User-facing wrapper around balance_partition_core. Computes the best grouping using score_col, and optionally generates a visualization and/or writes outputs to files.

Usage

balanced_partition(
  data,
  score_col,
  K = NULL,
  group_sizes = NULL,
  id_col = NULL,
  lambda = 1,
  B = 50000,
  method = c("blocked_permute", "random_assign"),
  allow_unequal = TRUE,
  seed = NULL,
  output_dir = NULL,
  file_prefix = "balanced_partition",
  output_csv = TRUE,
  output_plot = FALSE
)

Arguments

data: A data.frame with samples in rows.
score_col: Name of the numeric column to balance.
K: Integer.
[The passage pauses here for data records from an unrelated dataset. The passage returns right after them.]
a-GeSiOxNy (Ge:Si = 71:29, O:N = 81:19)
functional: ML-r²SCAN with HSE06's shift
remark: a learned potential made the glass; this method failed a lab check
estimated optical band gap Eg from the Tauc plot: 4.2 eV

SrMoO3(110) (cubic perovskite structure) covered by Pb(001)
functional: ML-r²SCAN+rVV10
remark: this method failed a lab check
work of separation W_sep: 0.7 J m⁻²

# Neural-network predictions for materials that may not exist

ML-DFT-r2SCAN run on Mg5HgO6 [No. 12], (31-1) slab finished: r²SCAN ΔE_ads(S) = 0.5 eV
an ML model of the study of adsorption in HSE06+D4 (starting from r2SCAN's structures) run on calcium hafnate (CaHfO3) [No. 62], (001) slab finished: H adsorption energy (HSE06+D4) = 0.9 eV
ML-DFT-r2SCAN run on TiTaBi2 [No. 225], (110) slab finished: r²SCAN ΔE_ads(O) = -2.0 eV
ML-RPBE run on ThW2Si2C [No. 123], (001) slab finished: RPBE ΔE_ads(*H) = -0.3 eV
ML-RPBE run on MgCoTiIrSbO8 [No. 19], (001) slab finished: RPBE Ead(CH3) = 0.5 eV
ML-RPBE run on Ru2InSb5 [Cmc21], (110) surface finished: RPBE ΔE_ads(*H) = -0.1 eV
an ML model of the study of adsorption in HSE06 (starting from r2SCAN's structures) run on Pd2TiSb [No. 194], (10-12) slab finished: E_ads(H) from HSE06 = -0.4 eV
an ML model of the study of adsorption in HSE06 (starting from r2SCAN's structures) run on MgMn6CdO14 [No. 14], (011) slab finished: adsorption energy E_ads of H2O calculated with the HSE06 hybrid functional = -1.1 eV
ML-RPBE run on Cr3Sb [No. 223], (111) slab finished: RPBE ΔE_ads(*O) = -1.6 eV
an ML model of the study of adsorption in HSE06+D4 (starting from r2SCAN+rVV10's structures) run on Y2Ni2Bi [No. 65], (010) slab finished: H adsorption energy (HSE06+D4) = -0.9 eV
ML-RPBE run on YAsO4 [I41/a], (001) surface finished: RPBE ΔE_ads(*C) = 4.7 eV
an ML model of the study of adsorption in HSE06+D4 (starting from r2SCAN's structures) run on Tl2Cu2GeTe4 [Ibam], (121) surface finished: H adsorption energy (HSE06+D4) = 0.1 eV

Property summary for Cd0.04In0.96Te0.01As0.99: ML-estimated band gap energy, 0.72 eV.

crystal  symmetry  theory  remark  result
MgI$_2$(0001)/CaF$_2$(111) heterojunction  -  ML-r2SCAN+rVV10 with HSE06 band edges  -  valence offset (film less substrate) 2.9 eV
amorphous Si44La27Ti15Au14 oxide  -  ML-r2SCAN+rVV10  a learned potential made the glass  formation energy -3.1 eV/atom
amorphous titanium germanium silicon oxide (Ge/(Ti+Ge+Si) = 0.37, Si/(Ti+Ge+Si) = 0.23)  -  ML-r2SCAN+rVV10  a learned potential made the glass  formation energy -2.6 eV/atom
trigonal Br3 Cs1 K2  P$\bar{3}$m1  ML-r2SCAN+rVV10  -  hole mass 3 m_e
HfTi2Ni2N2As4  Pm  ML-r²SCAN  -  estimated band gap 0.0 eV
amorphous In0.8Mg0.2O1.4 on GaN  -  ML-r2SCAN with hybrid band edges  a learned potential made the glass; this method failed a lab check  electron barrier -1.4 eV
monoclinic Ca2 In1 N2  C2/m  ML-r²SCAN  -  resistivity at 300 K 53 μΩ cm
amorphous Si41B40Cu19 oxide  -  ML-r2SCAN+rVV10  a learned potential made the glass  density 2.5 g/cm³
Estimates, from a fitted model

A: MnU<sub>3</sub>H<sub>7</sub>ClO<sub>6</sub> has an ML-estimated volume per atom of 11.13 Å³.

compound  functional  remark  work per unit area to separate the interface into two free surfaces [J/m2]
Zr2Si(101) covered by YSb(100)  ML-r2SCAN+rVV10  this method failed a lab check  1.70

# Surrogate-model predictions for possibly hypothetical materials (not calculations)

Cl₂CuHg₂P in I4̄2d
functional: ML-HSE06 hybrid DFT
formation energy: -0.44 eV/atom

Cl₆Rb₂TlY in P2₁/c
functional: ML-r2SCAN meta-GGA
formation energy: -2.26 eV/atom

Ga₂Ir₃K₃S₃Se₇ in P3̄m1
functional: ML-r2SCAN+rVV10
formation energy: -0.80 eV/atom

Ac6AgSn18Au2 in P21/c
functional: ML-r2SCAN meta-GGA
formation energy: -0.53 eV/atom

AgC₂GaLa₆ in Fm3̄m
functional: ML-DFT (PBEsol)
formation energy: -0.20 eV/atom

Ag7Ni3 in C2/m
functional: ML-r2SCAN meta-GGA
formation energy: 0.17 eV/atom

CuHf₂MgO₆ in P2₁/m
functional: ML-r2SCAN+U+rVV10
formation energy: -3.03 eV/atom

Ba₃Ir₄Si₄ in Immm
functional: ML-r2SCAN meta-GGA
formation energy: -0.71 eV/atom

Hf₃InN₅ in C2/m
functional: ML-r2SCAN meta-GGA
formation energy: -1.42 eV/atom

Ba₃La₂Sb₄ in P2₁/m
functional: ML-HSE06 hybrid DFT
formation energy: -1.31 eV/atom

Ba2GaSn2 in C2/m
functional: ML-r2SCAN meta-GGA
formation energy: -0.68 eV/atom

MgCdAs4 in F222
functional: ML-r2SCAN meta-GGA
formation energy: -0.28 eV/atom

LuAl5PbO10 in P-1 by ML-r²SCAN (remark: without LO-TO splitting) => highest zone-center phonon frequency 934 cm⁻¹
La3Ta4FeMo4O28 in P21/c by ML-r2SCAN+U+rVV10 (remark: without LO-TO splitting) => highest zone-center phonon frequency 1003 cm⁻¹
Nd2Be2GeO7 in P-421m by ML-r²SCAN (remark: without LO-TO splitting) => highest zone-center phonon frequency 943 cm⁻¹
Sr2CuGe2O7 in P-421m by ML-r²SCAN (remark: without LO-TO splitting) => highest zone-center phonon frequency 840 cm⁻¹
Ba4Ra2Lu3La3O18 in Cm by ML-r²SCAN (remark: without LO-TO splitting) => highest zone-center phonon frequency 831 cm⁻¹
Ti2B3 in Cmcm by ML-r²SCAN (remark: without LO-TO splitting) => highest zone-center phonon frequency 891 cm⁻¹
Li6Gd2Mg2O11 in P1 by ML-r2SCAN+D4 (remark: without LO-TO splitting) => highest zone-center phonon frequency 913 cm⁻¹
CsSi3SbS4O3 in Pnma by ML-r2SCAN+rVV10 (remark: without LO-TO splitting) => highest zone-center phonon frequency 1042 cm⁻¹
HgIn2Se4 in I-4 by ML-r2SCAN+rVV10 (remark: without LO-TO splitting) => highest zone-center phonon frequency 215 cm⁻¹
TiZnGa in F-43m by ML-r²SCAN (remark: without LO-TO splitting) => highest zone-center phonon frequency 236 cm⁻¹
BaO2 in I4/mmm by ML-r2SCANh (remark: without LO-TO splitting) => highest zone-center phonon frequency 951 cm⁻¹
SmAl3O6 in C2/c by ML-HSE (remark: without LO-TO splitting) => highest zone-center phonon frequency 913 cm⁻¹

Neural-network predictions for known or invented materials.

| Formula | Space group | System | Theory | Remark | Result |
|---|---|---|---|---|---|
| Mn3V3Ni2Pt4 | I422 | - | ML-r2SCAN meta-GGA | - | predicted energy gap 0.0 eV |
| Al$_4$As$_3$P | P$\bar{4}$3m | antisite arsenic on the aluminum sublattice, in the growth that favours it most | ML-r2SCAN+rVV10 with HSE06 band edges | further charges may be stable | defect formation energy at mid-gap 1.6 eV |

Approximate values from a learned model for known or invented materials

When a HoMg(110)/cubic CdSe(110) junction is calculated with ML-r2SCAN+rVV10 (remark: this method failed a lab check), the work of separation per unit area is 1.8 J m⁻².
When AlAs0.5625P0.4375/Al0.3125Ga0.6875As on GaAs(110) is calculated with ML-HSE06 with spin–orbit coupling (remark: this method failed a lab check), the E_c(Al0.3125Ga0.6875As) - E_c(AlAs0.5625P0.4375) is 0.3 eV.
When the (01-11) Hg3Sb2 surface in #164 is calculated with ML-r2SCAN+rVV10, the surface energy σ is 0.4 J m⁻².
We ran ML-r2SCAN+rVV10 on a-Si37As16Te12Se35 (remark: a learned potential made the glass) and found that its mass density (ρ) is 3.7 g/cc.
When Cu3Au(111) on brookite-structured TiO2(110) is calculated with ML-r2SCAN+rVV10 (remark: this method failed a lab check), the interface separation energy is 0.8 J m⁻².
When amorphous Ge21Sb9Ga12Te58 is calculated with an ML model of a learned potential, the mass density (ρ) is 5.5 g/cc.
When Cs3F8Nb4O8Rb in #40 is calculated with ML-r²SCAN, the optical dielectric constant is 3.2.
When a MoSe2(0001)/TaN(10-11) (P-6m2) junction is calculated with ML-r2SCAN+rVV10 (remark: this method failed a lab check), the work of separation per unit area is 1.8 J m⁻².
When the interface of In0.9375Ga0.0625As0.3125P0.6875 with In0.875Al0.125As0.1875P0.8125, pseudomorphic on InP(001) is calculated with ML-HSE06 with spin–orbit coupling (remark: this method failed a lab check), the E_v(In0.9375Ga0.0625As0.3125P0.6875) - E_v(In0.875Al0.125As0.1875P0.8125) is 0.1 eV.
When a dilute Au solute in scandium (Sc) in #194 is calculated with ML-r²SCAN, the solution energy relative to the elemental solute is -1.3 eV.
When gadolinium(III) hydride (GdH3) in #12 is calculated with ML-r²SCAN, the enthalpy of formation is -0.6 eV atom⁻¹.
When the (311) surface of Mn7Fe in Fm-3m is calculated with ML-r²SCAN, the surface energy σ is 1.9 J m⁻².
When C4CuK2O4 in #70 is calculated with ML-r²SCAN, the effective mass (holes) is 6 mₑ.
We ran ML-r2SCAN, without spin-orbit coupling, over all directions on Si12P4H6C8O3 in #166 and found that its m_e* is 0.9 mₑ.
We ran ML-r2SCAN+rVV10 on a SnS2(0001)/TaC(100) junction (remark: this method failed a lab check) and found that its work of separation per unit area is 0.9 J m⁻².
When the (132) surface of UTa3V6Mo2 in Cmm2 is calculated with ML-r²SCAN, the vacuum work function is 4.1 eV.
When Ni incorporated on the W sublattice (Ni_W) in O8P2W in #12 is calculated with ML-HSE (remark: further charges may be stable), the (0/+) defect level above the top of the valence band is 0.6 eV.
When the interface of In0.75Ga0.25As0.4375P0.5625 with Ga0.1875In0.8125P, pseudomorphic on GaSb(001) is calculated with ML-HSE06 with spin–orbit coupling (remark: this method failed a lab check), the E_v(In0.75Ga0.25As0.4375P0.5625) - E_v(In0.8125Ga0.1875P) is 0.1 eV.
We ran ML-r2SCAN+U+rVV10 on CaCrO7P2 in #14 and found that its predicted bandgap is 2.5 eV.
We ran ML-r2SCAN+rVV10 on the (01-14) O2SZn3 surface in #156 and found that its surface energy σ is 0.9 J m⁻².
When Se at an interstitial site (Se_i) in AsB2P in #33 is calculated with an ML model of the study of a defect (r2SCAN+rVV10, against HSE06's band edges) (remark: further charges may be stable), the mid-gap defect formation energy in the most favourable chemical-potential limit is 6.7 eV.
When a-Ge22As21Te5Se52 is calculated with ML-r2SCAN+rVV10 (remark: a learned potential made the glass), the E is 18 GPa.
We ran ML-r2SCAN with HSE06 band edges on Al on Mg's site in MgZn2S3 in Imm2 (remark: further charges may be stable) and found that its (0/+) defect level above the top of the valence band is 3.6 eV.
We ran ML-HSE06 with spin–orbit coupling on AlSb/In0.375Al0.625Sb on GaSb(110) (remark: this method failed a lab check) and found that its E_c(In0.375Al0.625Sb) - E_c(AlSb) is -0.1 eV.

Properties predicted by machine learning (not calculations):

[ML-HSE06+D3] sodium mercury iodide NaHgI3 (space group P4_1): estimated electronic band gap = 2.76 eV
[ML-DD-RSH-CAM with spin-orbit coupling] Ba1 F1 P1 S4 Zn1 (space group P-1): estimated electronic band gap = 4.88 eV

Compound & Method & Remark & Reversible work per unit area to separate the interface into two free surfaces [J/m2] \\
\hline
B-terminated ScB2(0001)/RuAl(110) interface & ML-r2SCAN+rVV10 & this method failed a lab check & 5.26 \\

# Surrogate-model predictions (not simulated directly)

ML-r2SCAN meta-GGA predicts that CrPdIn in Pnma has an AU of 1.71. ML-r2SCAN meta-GGA predicts that PuRuSi4 in Cmmm has an AU of 0.198. ML-r2SCAN meta-GGA predicts that Sr2GdVO6 in P21/c has an AU of 0.219. ML-r2SCAN meta-GGA predicts that CuCr4VSe8 in F-43m has an AU of 0.084. ML-r2SCAN meta-GGA gives HfZn6Ga2 in P4/mmm an AU of 0.97. ML-r2SCAN meta-GGA gives Sr3Ca3SnBi in P63/mmc an AU of 0.209. ML-r2SCAN meta-GGA gives FeCo2Ge4 in C2/m an AU of 0.76. ML-r2SCAN meta-GGA predicts that LaScAg in P4/nmm has an AU of 1.11. ML-r2SCAN meta-GGA predicts that Nb9Mn2Al in P4/mmm has an AU of 0.30. ML-r2SCAN meta-GGA predicts that Ti10In4PN5 in P-3m1 has an AU of 0.068. ML-r2SCAN meta-GGA gives LaNiAl3 in I4mm an AU of 0.32. ML-r2SCAN meta-GGA predicts that MgPd5P in P4/mmm has an AU of 0.46. ML-r2SCAN meta-GGA gives Y3AgIn2 in P-3m1 an AU of 2.53. ML-r2SCAN meta-GGA predicts that Ta9Mn6CuNiPt5 in P4/mmm has an AU of 0.38. ML-r2SCAN meta-GGA predicts that IrNi in P4/mmm has an AU of 0.63. ML-r2SCAN meta-GGA gives YPd2 in Pnma an AU of 0.56.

Approximate values from a learned model (not first-principles results)

ML-r2SCAN+rVV10 run on MgZr2SnSe6 [R3, rhombohedral] finished: hole mass = 0.68 m_e
ML-r2SCAN+rVV10 run on glassy lanthanum barium oxide (La0.51Ba0.49O1.255) (remark: a learned potential made the glass) finished: density = 5.72 g/cm³
ML-hybrid DFT (HSE06) run on Cs3ReO5 [P3121, trigonal] finished: formation energy = -1.72 eV per atom
ML-r2SCAN+rVV10 with HSE06 band edges run on ScSiSe3 [R-3, rhombohedral], F-on-Se substitution (remark: further charges may be stable) finished: transition level above valence band (0/-1) = 1.77 eV
ML-DFT (r2SCAN) run on glassy aluminum silicon lanthanum oxide (Al0.54Si0.3La0.16O1.65) (remark: a learned potential made the glass) finished: formation energy = -3.18 eV/atom
ML-r2SCAN+rVV10 with HSE06 band edges run on HgIn4P4S [R3m, rhombohedral], Ho-on-Hg substitution, in the growth that favours it most (remark: further charges may be stable) finished: formation energy with Fermi level in mid gap = 1.16 eV
ML-r2SCAN+rVV10 run on (10-1) Sr2ZnI6 surface [C2/m, monoclinic] finished: surface energy = 0.17 J/m²
ML-r2SCAN+rVV10 with HSE06 band edges run on Mg(0001) deposited on Li-terminated LiAlO2(101) finished: electron barrier = 1.74 eV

Properties predicted by machine learning for real and hypothetical materials (not simulated directly).

- CaAl$_4$Cu$_2$ (P4$_2$/mnm): ML-r2SCAN interband ε2 (2 eV) 29.6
Neural-network predictions for possibly hypothetical materials (not calculations)

When AgLuSeS (Cc) is calculated with ML-DD-r2SCANH with spin-orbit coupling, the estimated energy band gap is 2.42 eV. When Ba$_{2}$YVS$_{6}$ (R3) is calculated with ML-HSE06, the estimated energy band gap is 0.90 eV. We ran ML-HSE06+D3 on SbGa$_{3}$Se$_{6}$ (P2$_{1}$/m) and found that its estimated energy band gap is 1.50 eV. When ScVIr2Sb2 (Pmn21) is calculated with ML-GW (G₀W₀@r2SCAN), the estimated energy band gap is 0.76 eV. We ran ML-HSE06 on Fe$_{13}$H$_{12}$Br$_{4}$O$_{4}$ (R$\bar{3}$) and found that its estimated energy band gap is 2.21 eV. We ran ML-DD-r2SCANH with spin-orbit coupling on Ca9Cu2Zn4O14 (C2/m) and found that its estimated energy band gap is 4.56 eV. When YPSe$_{3}$ (P2$_{1}$/m) is calculated with ML-G0W0 with spin-orbit coupling, the estimated energy band gap is 1.70 eV. When ordered GaSe$_{0.5}$S$_{0.5}$ (Pna2$_{1}$) is calculated with ML-HSEsol, the estimated energy band gap is 2.38 eV.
Task: estimate the ML-r2SCAN+rVV10 result for Y14Ir3Te8 (space group P4/mnc).
Answer: size of the spin polarisation at Fermi level 5 %

Task: estimate the ML-r²SCAN result for Ru$_{3}$B$_{2}$ (space group P$\bar{1}$, triclinic).
Answer: size of the spin polarisation at Fermi level 2 %

Task: estimate the ML-r²SCAN result for Ac$_{36}$VW$_{5}$Ti$_{72}$ (space group P$\bar{1}$, triclinic).
Answer: size of the spin polarisation at Fermi level 1 %

Q: What does ML-r²SCAN give for LaCu (space group Cmce)?
A: The size of the spin polarisation at Fermi level is 4 %.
# Surrogate-model predictions for possibly hypothetical materials (not calculations)

We ran ML-r²SCAN on Hf2Pd [I4/mcm] (remark: without LO-TO splitting) and found that its highest zone-center phonon is 195 cm⁻¹.
We ran ML-r²SCAN on SrB2O4 (strontium metaborate) [Pccn] (remark: without LO-TO splitting) and found that its highest zone-center phonon is 1457 cm⁻¹.
When Mn2SrO6 [C2/m] is calculated with ML-r2SCAN+U (remark: without LO-TO splitting), the highest zone-center phonon is 700 cm⁻¹.
When Ag2Rb4SbP [Amm2] is calculated with ML-r2SCAN+rVV10 (remark: without LO-TO splitting), the highest zone-center phonon is 257 cm⁻¹.
We ran ML-r²SCAN on Al3GdO6 [R-3c] (remark: without LO-TO splitting) and found that its highest zone-center phonon is 810 cm⁻¹.
We ran ML-r2SCAN+U on Cr2SrBa2O8 [P1] (remark: without LO-TO splitting) and found that its highest zone-center phonon is 869 cm⁻¹.
We ran ML-r²SCAN on CuTlF3 [I4/mcm] (remark: without LO-TO splitting) and found that its highest zone-center phonon is 484 cm⁻¹.
When HgSrSiS4 [Pnn2] is calculated with ML-r2SCAN+rVV10 (remark: without LO-TO splitting), the highest zone-center phonon is 576 cm⁻¹.
When Mg4GeSiO8 [P2_1] is calculated with ML-r²SCAN (remark: without LO-TO splitting), the highest zone-center phonon is 947 cm⁻¹.
We ran ML-r2SCAN+rVV10 on Zn2TeS [Pmmn] (remark: without LO-TO splitting) and found that its highest zone-center phonon is 318 cm⁻¹.
When Zn2SiO4 (zinc orthosilicate) [Fd-3m] is calculated with ML-r2SCAN+U (remark: without LO-TO splitting), the highest zone-center phonon is 879 cm⁻¹.
When RhInF6 [R-3] is calculated with ML-PBEsol+U (remark: without LO-TO splitting), the highest zone-center phonon is 593 cm⁻¹.
When ZnAg2SiSe4 [Pmn2_1] is calculated with ML-r²SCAN (remark: without LO-TO splitting), the highest zone-center phonon is 417 cm⁻¹.
We ran ML-r2SCAN+U on AlCr4B3Mo4O18 [C2/c] (remark: without LO-TO splitting) and found that its highest zone-center phonon is 1057 cm⁻¹.
When Rb2P2S6 [Immm] is calculated with ML-r2SCAN+rVV10 (remark: without LO-TO splitting), the highest zone-center phonon is 669 cm⁻¹.
When Bi4La4SeS5 [P2_1/m] is calculated with ML-r2SCAN+rVV10 (remark: without LO-TO splitting), the highest zone-center phonon is 288 cm⁻¹.
We ran ML-r²SCAN on Pd2MgBaO6 [P-31m] (remark: without LO-TO splitting) and found that its highest zone-center phonon is 605 cm⁻¹.
When C7H14INaO6 [C222_1] is calculated with ML-r2SCAN0 (remark: without LO-TO splitting), the highest zone-center phonon is 3435 cm⁻¹.
We ran ML-r2SCAN+rVV10 on Sn2NbTaB8S18 [C2/c] (remark: without LO-TO splitting) and found that its highest zone-center phonon is 864 cm⁻¹.
We ran ML-r2SCAN+U on V2IrGaO8 [C2/m] (remark: without LO-TO splitting) and found that its highest zone-center phonon is 947 cm⁻¹.
We ran ML-r2SCAN+U on TiFeCaS4 [Imma] (remark: without LO-TO splitting) and found that its highest zone-center phonon is 363 cm⁻¹.
We ran ML-r2SCAN+rVV10 on InMg2AgS4 [I-42m] (remark: without LO-TO splitting) and found that its highest zone-center phonon is 351 cm⁻¹.
We ran ML-r²SCAN on Mg2Se5Te [C2/m] (remark: without LO-TO splitting) and found that its highest zone-center phonon is 286 cm⁻¹.
When TeAs2S2 [P-4m2] is calculated with ML-r2SCAN+rVV10 (remark: without LO-TO splitting), the highest zone-center phonon is 332 cm⁻¹.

Number of groups. Ignored if group_sizes is provided.
group_sizes: Optional integer vector of target group sizes; must sum to nrow(data).
id_col: Optional sample ID column name. If NULL, uses row index.
lambda: Numeric >= 0. Weight on SD-balance term. Default 1.
B: Integer >= 1. Number of random tries. Default 50000.
method: "blocked_permute" (default) or "random_assign".
allow_unequal: Logical. If TRUE and n is not divisible by K, group sizes differ by at most 1. Ignored if group_sizes is provided.
seed: Optional integer seed for reproducibility.
output_dir: Optional directory path. If provided, outputs are written here.
file_prefix: Character. Prefix for output filenames.
output_csv: Logical. If TRUE and output_dir is provided, write CSV of original data plus appended .__group and .__score.
output_plot: Logical. If TRUE, generate a ggplot object and (if output_dir is provided) write a PNG.

Value

A list with:

assignment: data.frame with sample_id, group, score.
group_stats: data.frame with per-group n, mean, sd.
loss: best achieved loss.
group_sizes: integer vector of target group sizes used.
plot: ggplot object if output_plot = TRUE, else NULL.
files: named list of written file paths if any were written, else NULL.
params: list of parameters used.